S. Chandra, Centre for Advanced Coating Technology, University of Toronto, Toronto, ON, Canada; R. Dhiman, Centre for Advanced Coating Technologies, University of Toronto, Toronto, ON, Canada
Splats formed during a thermal spray process are either highly fragmented or disk-like. To predict this change in splat morphology, a solidification parameter (Q), which takes into account important factors such as the substrate temperature, thermal contact resistance, and droplet and substrate properties, has been developed. Q is the ratio of the thickness of the solid layer formed in the splat while it is spreading to the splat thickness. The value of Q can be calculated from an analytical one-dimension heat conduction model. If the solid layer growth is very slow (Q << 1), the droplet spreads out to a large extent. Once it reaches maximum spread it becomes so thin that it ruptures. If, however, the solid layer thickness is significant (Q ~ 0.1 – 0.7), the droplet is restricted from spreading too far and does not become thin enough to rupture. Under such circumstances, disk-type splats are expected.

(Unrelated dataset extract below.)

Within r²SCAN+rVV10//rev-vdW-DF2, *MoOBr₃ → *MoBr₃ + *O over Mo(110) (remark: the same calculation in rev-vdW-DF2 missed its lab check; a reactant or product has no intact minimum; further bonds break past the saddle) is found to have a reaction barrier measured from the adsorbed reactant of 0.72 eV.
*CH₂CHCH → *CHCHCH + *H over Cu(111) was studied in RPBE//rev-vdW-DF2, where its reaction barrier measured from the adsorbed reactant equals 1.13 eV.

When the solid layer growth is rapid (Q ~ 1 or greater), spreading of the droplet is significantly obstructed by the solid layer, producing splats with fingers around their periphery. Predictions from the model are compared with experimental data to confirm this proposed mechanism of splat fragmentation.
Summary: An analytical model is described to predict the splat morphology (splash-type or disk-type) observed in a thermal spray process. The model calculates a solidification parameter (Q), defined as the ratio of the solid layer thickness produced in the splat while it is spreading to the splat thickness. The value of the solidification parameter is indicative of the splat shape obtained in a thermal spray process. The model results were confirmed by experimental data from various sources.